THE BOURSE WHISPERER: Linc Energy (ASX: LNC) has raised US$200 million through the issue of senior, unsecured Convertible Bonds to be traded on the Singapore Exchange (SGX) and due to mature in 2018.
Linc Energy said the proceeds from the bond raising will be used to pay down existing debt.
The company said it expects the bonds will support and de-risk the commercialisation of its key assets as well as providing working capital for at least the next three years.
“The additional funding gives us the flexibility to accelerate the development of our energy portfolio,” Linc Energy chief executive officer Peter Bond said in the company’s announcement to the Australian Securities Exchange.

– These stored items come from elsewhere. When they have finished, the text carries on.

Crystal, System, Theory, Remark, Result
amorphous HfO2 with no terminating surface groups, "reaction Hf(NMe2)4 → Hf(NMe2)3* + NMe2* (Hf(NMe2)4 = tetrakis(dimethylamido)hafnium), A = 1.19 nm² per cell", rev-vdW-DF2//r2SCAN+rVV10, r2SCAN+rVV10 missed its lab check on barriers; one patch of a glass that a learned potential made; other bonds change too, transition-state energy (relative to the separated reactants) -2.93 eV
amorphous SiO2 with 4.1 OH/nm², "reaction O-H* + Hf(NMe2)4 → O-Hf(NMe2)3* + HNMe2 (Hf(NMe2)4 = tetrakis(dimethylamido)hafnium) at a full inhibitor layer of benzotriazole (bound by benzotriazole + OH* → C6H4N3* + H2O; 2.1 per nm²), A = 1.45 nm² per cell", HSE06-D3(BJ)//r2SCAN+rVV10, not checked against measurements; one patch of a glass that a learned potential made; the slab has a lower form, transition-state energy (relative to the separated reactants) -0.29 eV; activation barrier (from the adsorbed state) 0.66 eV; reaction energy (from the separated reactants to the adsorbed products) -1.99 eV; reaction energy (from the separated reactants to the separated products) -1.44 eV
amorphous Al2O3 with 7.2 OH/nm², "reaction Mo(CO)6 → Mo(CO)5* + CO at a full inhibitor layer of 1,2,4-triazole (bound by triazole + OH* → C2H2N3* + H2O; 2.7 per nm²), less one molecule per cell,, A = 1.11 nm² per cell", ωB97M-V//r2SCAN+rVV10, not checked against measurements; one patch of a glass that a learned potential made; the slab has a lower form, transition-state energy (relative to the separated reactants) 0.65 eV; activation barrier (from the adsorbed state) 1.33 eV; reaction energy (from the separated reactants to the adsorbed products) -0.07 eV; reaction energy (from the separated reactants to the separated products) 0.23 eV
bare W(110), "reaction [C4H11O3P]* + Ru(tmm)(CO)3 → [C4H11O3P]Ru(tmm)(CO)2* + CO (Ru(tmm)(CO)3 = tricarbonyl(trimethylenemethane)ruthenium) at a full inhibitor layer of butylphosphonic acid (bound by BuPO3H2 → PC4H10O3* + ½ H2; 5.4 per nm²), less one molecule per cell,, 1.48 nm² cell", optB88-vdW//r2SCAN+rVV10, "not checked against measurements; a structure isn't fully relaxed; from a constrained structure, not a true saddle; the reference layer relaxed to a lower form", transition-state energy (relative to the separated reactants) 3.45 eV; activation barrier (from the adsorbed state) 4.04 eV
amorphous WO3 with 4.1 OH per nm² (a model of tungsten's native oxide), "reaction O-H* + MoCl5 → O-MoCl4* + HCl at a full inhibitor layer of butylphosphonic acid (bound by BuPO3H2 + OH* → PC4H10O3* + H2O; 1.4 per nm²), 1.46 nm² cell", HSE06-D3(BJ)//r2SCAN+rVV10, "not checked against measurements; from a constrained structure, not a true saddle; one patch of a glass that a learned potential made; the products lie above the transition state", "transition-state energy (relative to the separated reactants) 0.13 eV; shift of the transition-state energy by the inhibitor (inhibited less uninhibited surface, each at its best site) 0.38 eV"
clean (111) facet of Cu, "reaction RuO4 → RuO3* + O* at a full inhibitor layer of pyrrole (bound by pyrrole → C4H4N* + ½ H2; 4.0 per nm²), A = 1.48 nm² per cell", r2SCAN+rVV10, "not checked against measurements; the inhibitors move aside, over an unknown barrier", "transition-state energy (relative to the separated reactants) -2.23 eV; activation barrier (from the adsorbed state) 1.08 eV; shift of the transition-state energy by the inhibitor (inhibited less uninhibited surface, each at its best site) 0.58 eV; reaction energy (from the separated reactants to the adsorbed products) -2.74 eV"
amorphous Ta2O5 with 4.7 OH/nm², "reaction Ru(tmm)(CO)3 → Ru(tmm)(CO)2* + CO (Ru(tmm)(CO)3 = tricarbonyl(trimethylenemethane)ruthenium) at a full inhibitor layer of aniline (bound by aniline + OH* → C6H6N* + H2O; 3.9 per nm²), A = 1.27 nm² per cell", optB88-vdW//r2SCAN+rVV10, "not checked against measurements; from a constrained structure, not a true saddle; one patch of a glass that a learned potential made; the slab has a lower form", "transition-state energy (relative to the separated reactants) 3.46 eV; activation barrier (from the adsorbed state) 4.20 eV; shift of the transition-state energy by the inhibitor (inhibited less uninhibited surface, each at its best site) 2.92 eV"
bare Ru(0001), "reaction [C6H17N2Si]* + Ru(chd)(CO)3 → [C6H17N2Si]Ru(chd)(CO)2* + CO (Ru(chd)(CO)3 = tricarbonyl(1,3-cyclohexadiene)ruthenium) at a full inhibitor layer of bis(dimethylamino)dimethylsilane (bound by SiMe2(NMe2)2 → SiC6H17N2* + ½ H2; 1.9 per nm²), 1.57 nm² cell", rev-vdW-DF2//r2SCAN+rVV10, "not checked against measurements; a spectator ligand has slipped on or left its metal; from a constrained structure, not a true saddle; the true top may be higher", transition-state energy (relative to the separated reactants) 1.56 eV; activation barrier (from the adsorbed state) 2.04 eV
(2×1)-reconstructed Si(100) carrying one H on every dimer atom, "etch step (*Si)SiI3 + I(g) → *Si• + SiI4(g) (I• breaking the last Si-Si back bond; once the site has reacted with 2 HI), surface area of 1.18 nm² per cell", RPBE//r2SCAN+rVV10, r2SCAN+rVV10 missed its lab check on barriers; a barrierless path may exist; a lower path may exist; its electronic state is in doubt; other bonds change too; semilocal DFT tends to lower or remove radicals' barriers; without the halogen atom's spin-orbit coupling, transition-state energy (relative to the separated reactants) 0.93 eV
clean (110) facet of Mo, "reaction Mo(NtBu)2(NMe2)2 → Mo(NtBu)(NMe2)2* + NtBu* (Mo(NtBu)2(NMe2)2 = bis(tert-butylimido)bis(dimethylamido)molybdenum) at a full inhibitor layer of 3-hexyne (bound by hexyne → C6H9* + ½ H2; 3.3 per nm²), A = 1.54 nm² per cell", rev-vdW-DF2//r2SCAN+rVV10, "not checked against measurements; from a constrained structure, not a true saddle; its electronic state is in doubt", "transition-state energy (relative to the separated reactants) 5.76 eV; activation barrier (from the adsorbed state) 6.41 eV; shift of the transition-state energy by the inhibitor (inhibited less uninhibited surface, each at its best site) 9.97 eV"
"OH/NH-covered β-Si3N4(0001), with 6.0 OH nm⁻² and 6.0 NH nm⁻²", "reaction O-[C3H9Si]* + Hf(NMe2)4 → O-Hf(NMe2)3* + [C3H9Si]NMe2 (Hf(NMe2)4 = tetrakis(dimethylamido)hafnium) at a full inhibitor layer of (dimethylamino)trimethylsilane (bound by SiMe3(NMe2) + H* → SiC3H9* + C2H7N; 2.0 per nm²), A = 1.50 nm² per cell", r2SCAN+rVV10, "not checked against measurements; from a constrained structure, not a true saddle; the slab has a lower form", transition-state energy (relative to the separated reactants) 1.76 eV; activation barrier (from the adsorbed state) 2.31 eV
amorphous TiO2 with 4.1 OH per nm², "reaction O-H* + MoO2Cl2 → O-MoO2Cl* + HCl at a full inhibitor layer of ethanol (bound by EtOH + OH* → C2H5O* + H2O; 4.1 per nm²), less one molecule per cell,, 1.46 nm² cell", optB88-vdW//r2SCAN+rVV10, "not checked against measurements; from a constrained structure, not a true saddle; one patch of a glass that a learned potential made; the products lie above the transition state", "transition-state energy (relative to the separated reactants) -0.28 eV; shift of the transition-state energy by the inhibitor (inhibited less uninhibited surface, each at its best site) 0.50 eV"
GeS2 glass, "reaction S-S + HF → S-F + H-S of one molecule with one S-S bond, at one 2.05 Å bond picked for a low transition state and as typical, with the attacked S bonded to 1 S and 1 Ge, and the leaving S to 1 S and 1 Ge at an angle of 100° to the bond", rev-vdW-DF2 on r2SCAN+rVV10 geometries, "barely checked against measurements; a learned potential made the glass; other bonds change too; probably about 0.2 eV too low, to judge by coupled cluster on molecules; the highest of 2 saddles; a higher saddle may lie on the way", transition-state energy (relative to the free gas and the empty glass) 1.81 eV; activation barrier (from the molecule's lowest state beside the bond) 2.13 eV
AlN(0001) with 0.75 ML NH2 + 0.25 ML NH3 on the surface Al atoms, "reaction N-H* + Mo(C6H6)2 → N-Mo(C6H6)(C6H6·H)*, A = 1.00 nm² per cell", rev-vdW-DF2//r2SCAN+rVV10, r2SCAN+rVV10 missed its lab check on barriers; a lower path may exist; a structure isn't fully relaxed; the polar slab has an unscreened field, transition-state energy (relative to the separated reactants) 2.89 eV
w-CoO(0001) with a bridging OH density of 5.7 × 10¹⁴ cm⁻² (Co native oxide model), "reaction O-H* + Hf(NMe2)4 → O-Hf(NMe2)3* + HNMe2 (Hf(NMe2)4 = tetrakis(dimethylamido)hafnium) at a full inhibitor layer of butanethiol (bound by BuSH + OH* → C4H9S* + H2O; 5.7 per nm²), less one molecule per cell,, A = 1.40 nm² per cell", optB88-vdW//r2SCAN+rVV10, "not checked against measurements; from a constrained structure, not a true saddle; this method nearly closes the oxide's gap", transition-state energy (relative to the separated reactants) 2.93 eV; activation barrier (from the adsorbed state) 3.70 eV
bare TiN(100), "reaction W(CO)6 → W(CO)5* + CO* at a full inhibitor layer of butanethiol (bound by BuSH → C4H9S* + ½ H2; 5.6 per nm²), less one molecule per cell,, 1.78 nm² cell", r2SCAN+rVV10, not checked against measurements; an unconfirmed saddle; the reference layer relaxed to a lower form, "transition-state energy (relative to the separated reactants) 2.38 eV; shift of the transition-state energy by the inhibitor (inhibited less uninhibited surface, each at its best site) 3.52 eV"
"Cu2O(100) with bridging OH at an areal density of 5.6/nm², standing in for copper's native oxide", "reaction O-[C6H11]* + Hf(NMe2)4 → O-Hf(NMe2)3* + [C6H11]NMe2 (Hf(NMe2)4 = tetrakis(dimethylamido)hafnium) at a full inhibitor layer of 3-hexyne (bound by hexyne + H* → C6H11*; 2.8 per nm²), A = 1.43 nm² per cell", HSE06-D3(BJ)//r2SCAN+rVV10, "not checked against measurements; a higher saddle may lie on the way; from a constrained structure, not a true saddle", transition-state energy (relative to the separated reactants) 2.89 eV; activation barrier (from the adsorbed state) 3.49 eV
Al2SiO5 glass, "reaction Al-O + H2O → Al-OH + H-O of one molecule with one Al-O bond, one bond selected for low E_TS, r = 1.92 Å, CN(attacked Al) = 5 O, CN(leaving O) = 3 Al, θ(Al–O–Al) = 124° and 127° relative to the bond", r2SCAN+rVV10, "barely checked against measurements; a learned potential made the glass; probably about 0.2 eV too low, to judge by coupled cluster on molecules; the search is unsure in glasses with a metal; a higher saddle may lie on the way", transition-state energy (relative to the free gas and the empty glass) -1.19 eV; activation barrier (from the molecule's lowest state beside the bond) 0.55 eV
"BPSG (Si28B6P4O75 model, Si:B:P = 14:3:2)", "reaction Si-O + NH3 → Si-NH2 + H-O of one molecule with one Si-O bond, attack at the Si of one SiO4 unit, 1.61 Å bond taken as typical, leaving O shared by 2 Si with a bridging angle of 150°", r2SCAN+rVV10, "barely checked against measurements; the glass is a bond-switching model; probably about 0.2 eV too low, to judge by coupled cluster on molecules", transition-state energy (relative to the free gas and the empty glass) 1.83 eV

“It allows us the option to minimise third party equity in our existing projects such as Umiat or sub salt (on-shore) drilling in Texas, or to increase our equity participation in various UCG joint ventures.
“The Bonds provide us with low cost funding, which minimises the dilution for existing shareholders.
“I’m confident that by completing this offering the company now has a clear pathway for developing its key assets to the next stage of operational and financial maturity.”
Source: Company announcement
The bonds will rank as unsubordinated, unsecured obligations of Linc Energy and are intended to be listed on the Singapore Exchange Securities Trading Limited (SGX-ST).
The bonds, which have a five year maturity date, are convertible into ordinary shares of Linc Energy at the election of bondholders at any time and are non-callable for a period of two years.
The bonds have a fixed exchange rate of US$1.0463 per A$$1.00 and are convertible at a price of A$3.40 per share (subject to certain adjustments), which reflects a premium of 27.5% to the share closing price on 26 March 2013.